### Instructions to follow:
Using the message on the TurboSched scheduler patches, reply to each of these.
1. Which clamp value classifies a task as a jitter task?
2. What dedicated per-task scheduling attribute does Patrick Bellasi give as an example?
3. What kind of support does he say will still be missing?

==== Quoted passage

Re: [RFCv3 0/8] TurboSched: A scheduler for sustaining Turbo Frequencies for longer durations

From: Patrick Bellasi
Date: Fri Jun 28 2019 - 09:14:36 EST


On 25-Jun 10:07, Parth Shah wrote:

[...]

> Implementation
> ==============
>
> These patches uses UCLAMP mechanism[2] used to clamp utilization from the
> userspace, which can be used to classify the jitter tasks. The task wakeup
> logic uses this information to pack such tasks onto cores which are already
> running busy with CPU intensive tasks. The task packing is done at
> `select_task_rq_fair` only so that in case of wrong decision load balancer
> may pull the classified jitter tasks for maximizing performance.
>
> Any tasks clamped with cpu.util.max=1 (with sched_setattr syscall) are
> classified as jitter tasks.

I don't like this approach, it's overloading the meaning of clamps and
it also brings in un-wanted side effects, like running jitter tasks at
the minimum OPP.

Do you have any expected minimum frequency for those jitter tasks ?
I expect those to be relatively small tasks but still perhaps it makes
sense to run them on higher then minimal OPP.

Why not just adding a new dedicated per-task scheduling attribute,
e.g. SCHED_FLAG_LATENCY_TOLERANT, and manage it via
sched_{set,get}attr() ?

I guess such a concept could work well on defining a generic
spread-vs-pack wakeup policy which is something Android also could
benefit from.

However, what we will still be missing is a proper cgroups support.
Not always is possible and/or convenient to explicitly set per-task
attributes. But at the same time, AFAIK using cgroups to define
task properties which do not represent a "resource repartition" is
something very difficult to get accepted mainline.

========
==== Data supplied

First-principles data

tetragonal MgF₂(101) grown on tetragonal MoO₂(100) was studied in r²SCAN+rVV10 (remark: an idealized interface; this method failed its lab check), where its inverse interfacial capacitance density at fixed ionic positions equals 2.5 m²/F and its interface contribution to EOT (frozen ions) equals 0.9 Å.
Within r²SCAN+rVV10, orthorhombic ScAlN₂(010) grown on orthorhombic NiSi(001) (remark: carriers leaked into the film; an idealized interface; this method failed its lab check) is found to have an inverse interfacial capacitance density at fixed ionic positions of -0.2 m²/F and an interface contribution to EOT (frozen ions) of -0.1 Å.
cubic BN(110) grown on fluorite-type NiSi₂(110) was studied in r²SCAN+rVV10 (remark: an idealized interface; this method failed its lab check), where its inverse interfacial capacitance density at fixed ionic positions equals -1.5 m²/F and its interface contribution to EOT (frozen ions) equals -0.5 Å.
Within r²SCAN+rVV10, I-42d SiO2(100) on monolayer MoSe2 (remark: an idealized interface; this method failed its lab check) is found to have an inverse interfacial capacitance density at fixed ionic positions of 1.7 m²/F and an interface contribution to EOT (frozen ions) of 0.6 Å.
rhombohedral AlF₃(011̄2) grown on cubic TiC(100) was studied in r²SCAN+rVV10 (remark: an idealized interface; this method failed its lab check), where its inverse interfacial capacitance density at fixed ionic positions equals 5.0 m²/F and its interface contribution to EOT (frozen ions) equals 1.7 Å.
P21 HfZrO4(001) on Im-3m Ta(100) was studied in r²SCAN+rVV10 (remark: an idealized interface; this method failed its lab check), where its inverse interfacial capacitance density at fixed ionic positions equals -2.0 m²/F and its interface contribution to EOT (frozen ions) equals -0.7 Å.
Within r²SCAN+rVV10, Pmc21 ScAlN2(110) on Pm-3m FeCo(110) (remark: an idealized interface; this method failed its lab check) is found to have an inverse interfacial capacitance density at fixed ionic positions of -1.1 m²/F and an interface contribution to EOT (frozen ions) of -0.4 Å.
orthorhombic CaZrO₃(010) grown on fcc Pd(100) was studied in r²SCAN+rVV10 (remark: an idealized interface; this method failed its lab check), where its inverse interfacial capacitance density at fixed ionic positions equals -1.9 m²/F and its interface contribution to EOT (frozen ions) equals -0.7 Å.
Within r²SCAN+rVV10, orthorhombic SrZrO₃(010) grown on cubic Fe(100) (remark: an idealized interface; this method failed its lab check) is found to have an inverse interfacial capacitance density at fixed ionic positions of -3.0 m²/F and an interface contribution to EOT (frozen ions) of -1.0 Å.
Within r²SCAN+rVV10, R-3c Al2O3(0001) on monolayer WS2 (remark: an idealized interface; this method failed its lab check) is found to have an inverse interfacial capacitance density at fixed ionic positions of 4.5 m²/F and an interface contribution to EOT (frozen ions) of 1.6 Å.
Within r²SCAN+rVV10, cubic BaZrO₃(100) grown on rutile RuO₂(100) (remark: an idealized interface; this method failed its lab check) is found to have an inverse interfacial capacitance density at fixed ionic positions of 1.3 m²/F and an interface contribution to EOT (frozen ions) of 0.4 Å.
cubic HfO₂(111) (distorted by relaxation) grown on fcc Pd(111) was studied in r²SCAN+rVV10 (remark: an idealized interface; this method failed its lab check), where its inverse interfacial capacitance density at fixed ionic positions equals 0.2 m²/F and its interface contribution to EOT (frozen ions) equals 0.1 Å.
Within r²SCAN+rVV10, Fm-3m HfO2(110), distorted by relaxation, on P4/mmm TiAl(101), which rearranged (remark: an idealized interface; this method failed its lab check) is found to have an inverse interfacial capacitance density at fixed ionic positions of -0.3 m²/F and an interface contribution to EOT (frozen ions) of -0.1 Å.
Within r²SCAN+rVV10, trigonal Mg(OH)₂(0001) grown on cubic TiN(100) (remark: an idealized interface; this method failed its lab check) is found to have an inverse interfacial capacitance density at fixed ionic positions of 3.0 m²/F and an interface contribution to EOT (frozen ions) of 1.0 Å.
Within r²SCAN+rVV10, cubic CaF₂(111) grown on graphene (remark: an idealized interface; this method failed its lab check) is found to have an inverse interfacial capacitance density at fixed ionic positions of 11.2 m²/F and an interface contribution to EOT (frozen ions) of 3.9 Å.
monoclinic ScAl₃N₄(010) grown on 1L MoSe₂ was studied in r²SCAN+rVV10 (remark: an idealized interface; this method failed its lab check), where its inverse interfacial capacitance density at fixed ionic positions equals 4.0 m²/F and its interface contribution to EOT (frozen ions) equals 1.4 Å.
Within r²SCAN+rVV10, R-3c AlF3(10-14) on Pm-3m FeCo(110) (remark: an idealized interface; this method failed its lab check) is found to have an inverse interfacial capacitance density at fixed ionic positions of -1.0 m²/F and an interface contribution to EOT (frozen ions) of -0.3 Å.
Within r²SCAN+rVV10, tetragonal LaOBr(001) grown on α-Ta(110) (remark: an idealized interface; this method failed its lab check) is found to have an inverse interfacial capacitance density at fixed ionic positions of -3.2 m²/F and an interface contribution to EOT (frozen ions) of -1.1 Å.
Within r²SCAN+rVV10, ferroelectric orthorhombic HfO₂(100) grown on α-W(100) (remark: an idealized interface; this method failed its lab check) is found to have an inverse interfacial capacitance density at fixed ionic positions of -1.3 m²/F and an interface contribution to EOT (frozen ions) of -0.4 Å.
Within r²SCAN+rVV10, cubic C(100) grown on cubic VN(100) (remark: carriers leaked into the film; an idealized interface; this method failed its lab check) is found to have an inverse interfacial capacitance density at fixed ionic positions of -1.1 m²/F and an interface contribution to EOT (frozen ions) of -0.4 Å.
Pnma SrZrO3(010) on Fm-3m Ir(100) was studied in r²SCAN+rVV10 (remark: an idealized interface; this method failed its lab check), where its inverse interfacial capacitance density at fixed ionic positions equals -1.7 m²/F and its interface contribution to EOT (frozen ions) equals -0.6 Å.
cubic HfO₂(111) grown on 1L HfS₂ was studied in r²SCAN+rVV10 (remark: an idealized interface; this method failed its lab check), where its inverse interfacial capacitance density at fixed ionic positions equals 6.8 m²/F and its interface contribution to EOT (frozen ions) equals 2.3 Å.
tetragonal ZrO₂(101) grown on graphene was studied in r²SCAN+rVV10 (remark: an idealized interface; this method failed its lab check), where its inverse interfacial capacitance density at fixed ionic positions equals 11.9 m²/F and its interface contribution to EOT (frozen ions) equals 4.1 Å.
Within r²SCAN+rVV10, cubic ZnGa₂O₄(100) grown on hexagonal WN(101̄2) (remark: carriers leaked into the film; an idealized interface; this method failed its lab check) is found to have an inverse interfacial capacitance density at fixed ionic positions of 0.4 m²/F and an interface contribution to EOT (frozen ions) of 0.1 Å.
Within r²SCAN+rVV10, orthorhombic YF₃(010) grown on tetragonal WSi₂(101) (remark: an idealized interface; this method failed its lab check) is found to have an inverse interfacial capacitance density at fixed ionic positions of 8.0 m²/F and an interface contribution to EOT (frozen ions) of 2.8 Å.
P42/nmc HfO2(100), distorted by relaxation, on P42/mnm IrO2(100) was studied in r²SCAN+rVV10 (remark: an idealized interface; this method failed its lab check), where its inverse interfacial capacitance density at fixed ionic positions equals 2.3 m²/F and its interface contribution to EOT (frozen ions) equals 0.8 Å.
rock-salt MgO(100) grown on cubic RuAl(100) was studied in r²SCAN+rVV10 (remark: an idealized interface; this method failed its lab check), where its inverse interfacial capacitance density at fixed ionic positions equals -0.6 m²/F and its interface contribution to EOT (frozen ions) equals -0.2 Å.
C-type Lu₂O₃(110) grown on cubic NiAl(110) was studied in r²SCAN+rVV10 (remark: an idealized interface; this method failed its lab check), where its inverse interfacial capacitance density at fixed ionic positions equals 0.5 m²/F and its interface contribution to EOT (frozen ions) equals 0.2 Å.
Within r²SCAN+rVV10, P21/c La2Si2O7(001) on P42/mnm RuO2(101) (remark: an idealized interface; this method failed its lab check) is found to have an inverse interfacial capacitance density at fixed ionic positions of 6.3 m²/F and an interface contribution to EOT (frozen ions) of 2.2 Å.
Within r²SCAN+rVV10, P63/mmc BN(0001) on Fm-3m TiN(100) (remark: an idealized interface; this method failed its lab check) is found to have an inverse interfacial capacitance density at fixed ionic positions of 0.9 m²/F and an interface contribution to EOT (frozen ions) of 0.3 Å.
C2/c Ta2O5(100) on P-6m2 WN(0001) was studied in r²SCAN+rVV10 (remark: an idealized interface; this method failed its lab check), where its inverse interfacial capacitance density at fixed ionic positions equals -1.5 m²/F and its interface contribution to EOT (frozen ions) equals -0.5 Å.
P41212 SiO2(001) on Pm-3m RuAl(110) was studied in r²SCAN+rVV10 (remark: an idealized interface; this method failed its lab check), where its inverse interfacial capacitance density at fixed ionic positions equals -0.3 m²/F and its interface contribution to EOT (frozen ions) equals -0.1 Å.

========

### Task answer:
1. cpu.util.max=1
2. SCHED_FLAG_LATENCY_TOLERANT
3. Proper cgroups support